The problem $\mathbf{P}$

We need to encode the following values and operators as $\lambda$-calculus expressions.

• Integers: 0, 1, 2, ...
• Addition: $x+y$
• Multiplication: $x\times y$
• Exponentiation: $x^y$
• Any valid integer arithmetics: $34 * (31 + 89^7)$

The solution

$\lambda$-Calculus will reduce the expression to a normal form which represents the answer as an integer value.

Integers

Encoding zero

box

The encoding of zero is given as: $$\mathbf{Encode}(0) = \lambda s.\lambda z. z$$

We will simply write it as $0 = \lambda s.\lambda z. z$ It represents a function with two arguments (with currying): It simply returns the second argument.

The intuition is that the first argument $s$ is a function that is applied to the second argument $z$ zero times.

Encoding $n$

box

Now, we can generalize the encoding of zero to other positive integers.
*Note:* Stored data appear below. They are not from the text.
O 7.954 8.522 5.931
Si 0.107 3.94 6.07
O 7.368 5.939 6.146
Si 3.743 7.962 6.118
O 5.491 1.182 6.284
Si 6.806 7.455 6.401
O 10.063 10.273 6.408
Si 9.496 8.738 6.473
O 2.925 1.389 6.557
Si 4.159 0.345 6.71
O 8.011 1.134 6.818
Si 9.605 1.288 6.79
O 1.523 3.655 6.774
O 6.892 3.44 6.938
O 9.396 4.462 7.008
Si 6.64 1.864 7.215
Si 7.82 4.749 7.171
O 1.114 6.364 7.295
Si 2.595 2.684 7.447
O 3.295 7.754 7.682
O 3.906 3.559 7.767
O 6.683 7.696 8.013
O 9.544 8.254 8.034
O 5.128 5.672 8.235
O 4.412 10.347 8.246
O 10.08 1.79 8.284
Si 2.109 6.927 8.427
O 7.615 5.301 8.69
O 6.284 1.548 8.781
O 2.072 2.208 8.884
Si 4.027 4.717 8.888
Si 6.416 6.373 8.898
O 0.73 10.165 9.072
O 2.728 5.633 9.231
Si 0.748 1.283 9.311
Si 10.467 8.734 9.303
Si 5.355 0.394 9.438
O 1.26 7.742 9.51
O 6.166 9.647 10.049
O 4.628 4.085 10.22
O 6.268 6.965 10.406
O 4.479 1.089 10.591
O 9.536 8.61 10.609
O 0.499 1.431 10.916
Si 5.668 8.388 10.963
O 4.092 8.3 11.126
Si 4.831 4.019 11.798
Si 3.976 1.307 12.097
Si 10.081 8.35 12.148
Si 0.973 0.618 12.265
O 2.564 0.653 12.344
O 6.321 3.629 12.299
O 0.416 7.007 12.312
O 0.729 9.53 12.275
O 3.812 2.892 12.376
La 2.645 7.074 12.364
O 6.325 8.834 12.449
O 7.566 0.832 12.634
O 4.583 5.413 12.564
O 5.049 0.692 13.14
O 9.238 3.24 13.143
Ga 7.588 2.564 13.163
Si 6.442 10.344 13.201
O 8.98 8.652 13.271
O 7.43 6.074 13.381
O 0.312 1.178 13.638
Hf 6.038 4.939 14.134
Si 10.273 2.657 14.217
Hf 7.396 7.825 14.242
O 1.018 3.65 14.357
O 3.118 7.625 14.578
O 6.682 9.839 14.71
O 6.87 3.137 14.854
O 4.149 4.603 15.032
O 3.416 10.297 15.117
Ga 2.396 4.008 15.439
O 5.927 6.603 15.371
O 9.501 2.16 15.6
Si 3 8.865 15.638
O 8.597 7.95 15.795
La 9.949 10.069 15.887
La 4.83 1.19 16.142
O 2.086 5.637 16.311
Hf 4.089 6.294 16.257
O 1.528 8.949 16.388
O 2.764 2.588 16.484
O 8.415 4.992 16.716
Hf 8.014 3.134 16.853
O 3.985 8.307 16.86
Ga 8.349 6.741 17.125
O 6.162 3.11 17.562
O 8.756 10.42 17.746
O 5.939 0.098 17.905
O 4.478 5.399 17.943
O 0.778 0.524 17.966
O 10.039 7.162 17.984
O 3.337 0.583 18.068
Hf 1.177 6.026 18.085
O 0.835 3.987 18.17
Hf 2 2.231 18.302
O 7.372 7.612 18.421
Hf 2.156 9.36 18.499
O 8.879 2.575 18.616
Ga 7.328 9.525 18.615
O 2.452 7.319 18.677
Hf 5.276 3.844 19.3
O 3.561 2.783 19.37
La 4.866 7.409 19.383
Hf 9.913 0.378 19.508
Hf 4.814 0.491 19.603
Hf 9.898 3.942 19.691
O 8.562 5.421 19.69
Hf 9.206 7.269 19.882
O 3.544 9.397 19.874
O 8.695 9.269 19.979
O 0.754 9.354 19.961
O 0.633 2.126 20.068
O 6.041 2.123 20.121
O 0.589 5.759 20.062
O 6.093 9.393 20.102
O 5.921 5.524 20.162
O 4.814 0.44 21.749
O 10.065 0.437 21.745
O 10.066 3.939 21.741
O 10.063 7.438 21.742
O 4.815 3.944 21.751
O 4.814 7.44 21.752
O 2.094 0.437 21.949
O 7.344 0.436 21.935
O 2.096 3.936 21.945
O 7.345 3.937 21.936
O 2.095 7.438 21.947
O 7.341 7.434 21.943
Hf 0.982 2.186 22.23
Hf 6.229 2.186 22.227
Hf 0.982 5.687 22.227
Hf 6.227 5.684 22.234
Hf 0.981 9.186 22.23
Hf 6.229 9.187 22.229
Hf 3.569 0.437 23.337
Hf 8.815 0.434 23.327
Hf 3.567 3.936 23.338
Hf 8.818 3.934 23.326
Hf 3.567 7.437 23.339
Hf 8.818 7.433 23.328
O 4.865 2.19 23.703
O 10.113 2.189 23.701
O 4.864 5.687 23.713
O 10.113 5.684 23.698
O 4.866 9.189 23.707
O 10.114 9.183 23.701
O 2.422 2.187 23.762
O 7.671 2.184 23.75
O 2.421 5.687 23.758
O 7.672 5.682 23.756
O 2.423 9.187 23.761
O 7.673 9.188 23.751

A slab (Ga4Hf24La4O108Si24), relaxed in r2SCAN:
164
Lattice="10.5 0 0 0 10.5 0 0 0 29" pbc="T T F"
O 1.396 0.926 5.196
O 4.021 1.155 5.238
O 2.792 8.955 5.243
O 6.609 2.054 5.392
O 0.823 3.657 5.502
O 9.337 1.757 5.644
Si 2.76 0.124 5.657
O 4.261 6.503 5.693
O 4.731 3.863 5.766
Si 0.438 2.083 5.886
Si 5.057 2.26 5.924
O 1.676 6.366 6.091
Si 2.963 7.455 6.074
O 9.622 5.495 6.303
Si 7.914 2.068 6.397
Si 0.707 5.04 6.44
Si 5.08 5.308 6.492
O 6.716 5.609 6.504
O 8.079 3.522 7.101
Si 8.201 5.135 7.073
O 2.84 0.066 7.276
O 0.707 1.94 7.468
O 5.08 1.998 7.537
O 7.493 1.018 7.587
O 3.342 8.028 7.551
O 5.368 9.921 7.851
O 1.086 4.467 7.952
O 4.499 5.243 8.021
Si 3.788 9.513 8.044
Si 6.01 0.874 8.266
O 8.447 5.785 8.53
Si 0.792 3.009 8.671
Si 4.752 6.076 9.409
O 2.051 2.266 9.481
O 3.353 10.098 9.528
O 10.082 2.996 9.658
O 5.178 7.656 9.69
O 6.022 1.071 9.857
O 6.064 5.277 9.928
Si 7.676 5.371 9.952
Si 2.603 0.921 10.216
O 3.323 5.978 10.177
O 8.108 3.986 10.629
O 1.516 8.032 10.621
O 7.108 8.841 10.742
O 9.698 9.246 10.865
O 1.391 0.214 11.048
Si 9.543 3.419 11.114
O 8.105 6.405 11.104
O 3.741 1.495 11.223
Si 2.693 7.066 11.21
Si 5.504 8.392 11.181
Si 5.28 0.989 11.31
Si 0.742 9.271 11.339
Si 8.326 9.207 11.713
O 0.105 4.482 11.773
O 3.855 7.99 11.826
O 5.207 9.928 11.819
O 9.303 2.231 12.111
O 6.035 1.907 12.377
O 2.023 6.216 12.398
O 6.048 7.42 12.481
Si 7.493 6.655 12.579
Ga 7.764 1.616 12.816
O 8.093 10.343 12.769
O 8.556 7.926 12.914
Si 0.993 5.123 12.954
O 0.731 9.021 12.981
O 7.443 5.565 13.7
O 1.831 4.082 13.863
O 0.012 5.971 13.981
Ga 10.1 7.77 13.966
La 4.511 8.794 14.261
O 7.936 2.044 14.572
Ga 0.921 10.2 14.62
O 0.119 1.32 14.765
O 2.724 10.276 14.798
O 5.68 0.049 15.125
O 4.264 4.257 15.106
Si 2.687 4.464 15.261
Si 9.321 1.994 15.407
O 10.345 8.869 15.378
La 4.021 1.752 15.475
O 2.05 5.865 15.736
La 6.588 5.54 15.824
O 8.973 6.489 16.037
O 5.422 7.607 15.987
O 9.541 3.516 16.061
Hf 0.111 5.461 16.223
Ga 6.944 0.737 16.268
O 2.137 3.278 16.291
O 8.742 1.157 16.729
O 6.025 2.303 16.667
La 9.085 8.375 17.51
O 0.55 6.908 17.739
O 6.85 9.874 17.711
O 3.729 1.706 17.916
O 7.114 7.028 17.897
O 0.293 4.435 18.027
O 7.234 4.386 17.957
O 3.688 6.928 18.007
O 3.706 9.453 17.973
O 0.638 9.596 18.009
Hf 5.389 8.113 18.054
Hf 9.015 3.124 18.163
O 3.891 4.173 18.249
Hf 2.074 2.983 18.398
Hf 2.092 8.159 18.409
O 0.109 1.951 18.538
Hf 5.553 2.927 18.527
O 7.619 1.999 19.013
Hf 3.768 0.293 19.516
Hf 7.295 5.753 19.542
Hf 7.124 0.191 19.621
Hf 0.431 0.267 19.582
Hf 3.801 5.642 19.615
Hf 0.247 5.726 19.623
O 9.071 6.819 19.62
O 5.503 6.787 19.734
O 2.135 1.471 19.817
O 5.406 1.437 19.851
O 1.997 6.8 19.913
O 9.019 9.886 19.884
O 2.002 4.242 20.02
O 9.071 4.224 19.966
O 5.514 9.41 19.979
O 5.643 4.289 20.094
O 2.085 9.443 20.077
O 0.288 0.149 21.71
O 3.798 0.149 21.712
O 7.287 0.15 21.712
O 0.292 5.4 21.709
O 3.796 5.398 21.711
O 7.29 5.4 21.711
O 0.292 2.869 21.899
O 3.794 2.868 21.901
O 7.296 2.87 21.903
O 0.288 8.12 21.913
O 3.791 8.12 21.91
O 7.286 8.119 21.911
Hf 2.044 3.983 22.188
Hf 5.544 3.986 22.188
Hf 9.043 3.984 22.189
Hf 2.039 9.231 22.194
Hf 5.539 9.236 22.199
Hf 9.036 9.232 22.196
Hf 0.29 1.397 23.293
Hf 3.792 1.397 23.294
Hf 7.292 1.398 23.296
Hf 0.288 6.643 23.299
Hf 3.79 6.644 23.299
Hf 7.286 6.644 23.3
O 2.04 0.097 23.666
O 5.54 0.101 23.675
O 9.037 0.098 23.669
O 2.041 2.539 23.712
O 5.543 2.544 23.714
O 9.044 2.542 23.718
O 2.039 5.344 23.665
O 5.541 5.346 23.669
O 9.04 5.346 23.667
O 2.04 7.787 23.722
O 5.537 7.791 23.728
O 9.036 7.788 23.723

A slab (Ga4Hf24La4O108Si24), relaxed in r2SCAN:
164
Lattice="10.5 0 0 0 10.5 0 0 0 29" pbc="T T F"
O 1.267 0.123 5.29
O 0.49 7.967 5.395
O 6.557 0.323 5.485
O 2.345 2.781 5.462
O 9.202 10.196 5.531
O 3.813 0.568 5.602
O 9.549 5.747 5.783
Si 2.338 1.19 5.92
O 1.743 5.409 5.947
O 5.148 8.707 5.891
Si 0.176 9.542 5.862
O 7.135 4.186 6.108
Si 5.132 10.328 6.147
O 4.388 4.452 6.175
Si 0.481 6.482 6.18
O 7.004 6.656 6.204
Si 2.765 4.144 6.317
Si 7.849 10.387 6.415
Si 8.097 5.47 6.484
Si 6.256 7.944 6.822
Si 5.749 4.013 6.999
O 7.51 8.94 7.086
O 1.971 1.234 7.503
O 0.181 9.492 7.476
O 5.652 2.505 7.553
O 7.8 0.941 7.677
O 5.297 0.058 7.773
O 0.517 6.892 7.754
O 2.685 3.723 7.888
O 8.501 5.274 8.059
O 5.387 7.601 8.153
Si 6.307 1.23 8.324
O 5.978 4.854 8.389
Si 0.326 8.301 8.545
Si 2.272 2.344 8.633
Si 7.391 4.906 9.225
O 9.455 8.374 9.372
O 3.413 1.684 9.544
O 1.126 3.005 9.638
O 1.617 8.267 9.571
Si 5.101 8.249 9.651
O 6.007 1.197 9.895
O 4.231 9.643 9.903
O 7.717 3.537 10.14
O 1.884 5.653 10.068
Si 4.468 0.688 10.241
O 7.362 6.078 10.27
O 4.028 7.18 10.275
Ga 8.106 7.723 10.349
O 6.497 8.589 10.381
Si 2.408 7.156 10.477
Si 1.257 4.291 10.645
O 10.329 4.7 11.341
O 4.331 1.03 11.812
Si 7.693 3.274 11.764
O 2.212 3.732 11.817
O 9.211 7.182 11.825
O 2.141 7.405 12.07
O 6.13 3.056 12.237
Si 9.388 5.633 12.266
O 7.996 4.756 12.49
O 8.638 2.248 12.579
Si 5.023 2.053 12.819
O 7.247 8.583 13.105
O 4.351 9.164 13.258
Si 2.588 3.805 13.366
Ga 3.316 7.178 13.434
Si 5.754 8.348 13.534
O 3.856 2.839 13.594
O 5.206 6.81 13.61
O 9.807 5.853 13.828
O 2.922 5.327 13.865
O 5.713 1.087 13.955
La 9.369 8.329 14.018
O 1.348 3.345 14.325
La 10.025 1.835 14.485
La 7.048 5.184 14.784
Ga 4.527 10.355 14.804
O 0.561 9.863 14.864
O 2.41 7.768 15.032
O 5.748 8.91 15.173
La 1.096 5.559 15.433
O 5.894 3.555 15.482
O 8.382 0.517 15.684
Hf 6.72 1.809 15.685
O 8.636 3.413 15.658
Si 1.788 9.166 15.675
O 2.961 10.351 15.725
O 7.793 7.461 15.786
O 10.325 7.359 15.966
Si 6.481 8.181 16.407
O 5.202 0.743 16.45
O 5.604 6.975 17.018
O 1.696 8.938 17.312
O 10.222 5.199 17.427
O 10.025 1.909 17.471
O 7.714 5.388 17.516
Hf 9.143 7.021 17.503
O 6.99 9.266 17.494
O 7.413 2.012 17.64
O 2.27 2.172 17.576
O 2.345 5.424 17.564
Hf 8.765 0.261 17.806
Hf 3.654 0.525 17.849
Hf 8.843 3.646 17.759
O 9.594 8.989 17.821
O 4.257 8.99 17.962
Ga 3.37 3.748 18.114
Hf 3.737 7.022 18.14
O 4.618 2.422 18.325
O 4.641 5.075 18.437
Hf 0.904 1.954 19.091
Hf 6.423 5.679 19.102
Hf 0.77 8.998 19.106
Hf 0.94 5.392 19.151
O 10.341 7.093 19.203
Hf 6.241 1.9 19.268
Hf 5.953 9.01 19.252
O 10.253 0.277 19.353
O 10.227 3.677 19.364
O 2.278 0.236 19.482
O 5.01 0.289 19.459
O 7.357 3.772 19.541
O 7.577 7.344 19.463
O 7.556 0.242 19.566
O 5.038 7.226 19.648
O 2.309 7.251 19.578
O 2.297 3.766 19.659
O 1.169 2.01 21.265
O 6.415 2.016 21.27
O 1.16 5.514 21.268
O 6.412 5.51 21.255
O 1.162 9.004 21.27
O 6.415 9.005 21.263
O 3.693 2.008 21.464
O 8.941 2.012 21.458
O 3.686 5.51 21.457
O 8.939 5.512 21.467
O 3.69 9.008 21.458
O 8.941 9.013 21.471
Hf 2.578 0.258 21.75
Hf 2.576 3.759 21.748
Hf 7.825 3.762 21.748
Hf 7.827 7.261 21.749
Hf 7.829 0.262 21.754
Hf 2.572 7.259 21.752
Hf 10.412 2.012 22.847
Hf 5.163 5.509 22.84
Hf 5.161 9.006 22.846
Hf 5.161 2.009 22.853
Hf 10.411 5.511 22.856
Hf 10.413 9.01 22.857
O 1.206 0.261 23.22
O 6.454 0.259 23.221
O 1.205 3.763 23.22
O 6.455 3.766 23.221
O 1.204 7.261 23.23
O 6.454 7.256 23.216
O 4.015 0.257 23.277
O 9.266 0.268 23.282
O 4.014 3.76 23.274
O 9.264 3.76 23.277
O 4.014 7.259 23.273
O 9.263 7.262 23.282

A slab (Ga4Hf24La4O108Si24), relaxed in r2SCAN:
164
Lattice="10.5 0 0 0 10.5 0 0 0 29" pbc="T T F"
O 7.506 3.908 5.371
O 10.264 2.8 5.648
O 5.923 6.235 5.561
Si 6.281 4.722 6.132
Si 8.931 3.667 6.157
O 4.933 3.802 6.204
O 3.517 6.931 6.189
O 5.306 8.948 6.202
O 1.143 0.468 6.278
O 2.437 2.69 6.285
Si 5.055 7.336 6.426
O 4.754 1.205 6.496
O 9.44 5.187 6.467
Si 0.943 2.064 6.564
O 1.452 8.335 6.684
Si 3.985 2.627 6.833
O 1.377 5.684 7.009
Si 2.263 7.018 7.193
Si 4.836 10.209 7.161
Si 1.723 9.815 7.263
O 8.547 2.899 7.54
O 6.855 5.044 7.621
O 3.308 9.922 7.588
Si 10.419 5.594 7.688
O 5.298 7.05 8.013
O 0.447 2.175 8.133
O 3.798 2.827 8.437
O 10.167 6.987 8.464
O 5.816 10.239 8.467
Si 6.586 6.3 8.605
Si 9.658 3 8.718
O 7.691 7.498 8.671
O 1.031 9.946 8.685
O 2.628 7.058 8.773
O 10.247 4.505 8.87
Si 9.047 7.401 9.55
O 8.013 0.55 9.681
Si 6.399 0.408 9.803
O 5.697 1.865 10.037
Si 4.286 2.727 9.997
O 9.545 8.851 9.965
O 6.245 5.875 10.124
Si 0.476 9.536 10.089
O 9.368 2.607 10.223
O 4.273 4.282 10.346
Si 2.429 7.178 10.379
Si 9.034 1.152 10.784
O 1.681 8.678 10.799
O 8.896 6.522 10.896
O 10.459 0.323 11.018
O 1.413 6.123 11.012
O 3.921 6.909 10.985
Si 4.926 5.588 11.053
O 6.244 9.883 11.068
O 3.41 1.981 11.178
O 8.226 1.458 12.131
O 5.236 5.176 12.548
Si 8.935 6.885 12.498
O 4.206 10.341 12.549
Si 5.702 9.778 12.575
Si 3.486 1.316 12.673
O 9.253 8.447 12.695
Ga 1.253 6.093 12.815
O 7.515 6.483 13.194
O 2.036 0.975 13.315
O 9.991 5.98 13.339
O 5.662 8.323 13.271
La 0.554 9.581 13.383
O 2.143 4.747 13.626
O 1.937 7.704 13.562
O 6.675 0.079 13.651
Si 7.944 1.173 13.676
O 4.299 2.058 13.891
Si 6.67 7.398 14.219
O 9.392 0.775 14.275
La 5.745 4.234 14.487
O 7.194 2.251 14.599
O 5.575 6.542 15.027
La 3.554 7.602 15.097
Si 1.965 4.727 15.221
O 7.619 8.157 15.259
La 2.546 1.442 15.638
O 0.988 5.965 15.715
Hf 5.91 0.885 15.752
O 1.195 3.44 15.829
O 3.544 4.795 15.755
O 4.392 9.973 15.762
O 8.065 4.871 15.867
Ga 9.632 5.847 15.926
O 0.731 10.095 15.86
Ga 9.585 0.644 16.136
O 7.767 0.126 16.255
O 5.11 2.579 16.482
O 9.495 7.386 17.071
Hf 7.88 8.707 17.175
O 10.129 1.96 17.332
O 2.716 8.029 17.421
O 5.939 8.048 17.54
O 5.812 0.284 17.738
O 2.612 2.657 17.715
Ga 7.788 4.292 17.69
O 6.027 5.068 17.719
O 2.62 0.066 17.768
Hf 4.221 4.051 17.828
O 9.65 4.896 17.792
Hf 0.994 9.276 17.832
O 2.462 5.139 17.936
O 9.534 9.957 17.886
Hf 0.858 3.781 18.014
Hf 4.372 9.317 18.025
O 7.719 2.62 18.562
O 7.893 7.761 19.08
Hf 9.585 1.157 19.163
Hf 9.557 6.516 19.155
Hf 6.072 6.629 19.152
Hf 2.563 6.652 19.215
O 0.771 7.755 19.158
Hf 2.652 1.418 19.3
Hf 6.199 1.476 19.273
O 4.497 2.607 19.298
O 4.302 7.815 19.436
O 0.78 2.506 19.536
O 4.327 5.311 19.621
O 7.816 5.301 19.615
O 0.862 10.491 19.592
O 4.29 0.042 19.725
O 7.818 0.258 19.747
O 0.777 5.269 19.705
O 2.574 1.217 21.337
O 6.075 1.221 21.337
O 9.575 1.216 21.338
O 2.573 6.464 21.321
O 6.071 6.468 21.32
O 9.577 6.465 21.324
O 2.574 3.935 21.521
O 6.076 3.939 21.524
O 9.578 3.935 21.52
O 2.573 9.19 21.528
O 6.075 9.193 21.532
O 9.573 9.189 21.528
Hf 0.826 5.051 21.803
Hf 4.324 5.051 21.802
Hf 7.828 5.051 21.8
Hf 0.824 10.303 21.82
Hf 4.324 10.303 21.819
Hf 7.825 10.305 21.821
Hf 2.575 2.466 22.919
Hf 6.076 2.469 22.919
Hf 9.577 2.469 22.918
Hf 2.573 7.71 22.91
Hf 6.074 7.711 22.91
Hf 9.574 7.713 22.911
O 0.828 1.17 23.296
O 4.326 1.169 23.294
O 7.826 1.171 23.296
O 0.825 3.613 23.337
O 4.324 3.612 23.335
O 7.828 3.614 23.334
O 0.827 6.415 23.28
O 4.323 6.414 23.278
O 7.823 6.416 23.274
O 0.822 8.857 23.341
O 4.322 8.855 23.339
O 7.825 8.857 23.343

They will be functions with two arguments applying the first argument repeatedly.

• $1 = \lambda s.\lambda z.(s\ z)$
• $2 = \lambda s.\lambda z.(s\ (s\ z))$
• $3 = \lambda s.\lambda z.(s\ (s\ (s\ z))$
• $\vdots$

Arithmetic Operations

Now, we are ready to represent the arithmetic operations in $\lambda$-calculus.

Successor

• The definition:

  The successor function returns the next integer. It can be expressed in Python as:

  def successor(n):
      return n + 1
  

• In $\lambda$-calculus, the encoding for the successor function is given as:

  $$S = \lambda n.\lambda f.\lambda x.(f\ ((n\ f)\ x))$$

  Given an integer expression, $n$, we claim that $(S\ n)$ evaluates to the integer expression for $n+1$.

• It helps to get some intuition behind the definition of $S$.

  The input of $S$ is a number $n$ given as $n(f,x) = \underbrace{f f f \dots f}_{n\ \mathrm{times}} (x)$.

  So, the action of $S$ can be explained as:

  $$\begin{eqnarray} && S(n, f, x) \ &=& f(n(f,x)) \ &=& f(\underbrace{f f f \dots f}_{n\ \mathrm{times}}(x)) &=& (n+1)(f, x) \end{eqnarray}$$

  Therefore, $$ (S\ n) = (n+1) $$

Addition

• The definition:

  The addition $m+n$ can be implemented using repeated application of the successor function $m$-times to the number $n$.

  def add(m, n):
      result = n
      for i in range(m):
          result = successor(result)
      return result
  

• We can express it as a $\lambda$-calculus expression:

  $$ + = \lambda m.\lambda n.(m\ S\ n)$$

• The intuition:

  Observe that $(m f x) = (\underbrace{f\dots f}_{m\ \mathrm{times}} x)$. Therefore, with $f = S$ and $x = n$, we have: $$ \begin{eqnarray} (m S n) &=& (\underbrace{S\dots S}_{m\ \mathrm{times}} n) \\ &=& n + \underbrace{1 + 1 \dots+1}_{m\ \mathrm{times}} \\ &=& n + m \end{eqnarray} $$

Multiplication

• The definition:

  Let's first express multiplication using additions.

  def multiply(m, n):
      result = 0
      for i in range(m):
          result = add(result, n)
      return result
  

• Encoding multiplication in $\lambda$-calculus:

  We observe that multiply(m,n) is applying the function $\lambda$x.add(n,x) to 0 repeatedly $m$ times.

  $$\times = \lambda m.\lambda n.m(\lambda x. nSx)0$$ where recall $0 = \lambda f.\lambda z.z$.

Exponentiation

• The definition:

  The exponentiation procedure can be expressed in terms of multiplication:

  $$ m^n = \underbrace{m\times m\times m\times \dots \times m}_{n\ \mathrm{times}} \times 1 $$

• This can be expressed in $\lambda$-calculus:

  $$ m^n = (n\ (\lambda x. (\times\ m\ x))\ 1) $$ where $1 = \lambda f.\lambda z.(f\ z)$

  As a proper $\lambda$-calculus expression, we define:

  $$ \exp = \lambda m.\lambda n.(n\ (\lambda x. (\times\ m\ x))\ 1) $$

Summary

box

• $\lambda$-calculus can be used to express integers and basic arithmetic operations.

• Any integer arithmetic problems (e.g. $10 \times (3 + 423)^{42}$) can be encoded into a $\lambda$-calculus expression.

• Using the rewrite rules, the resulting normal form is the answer.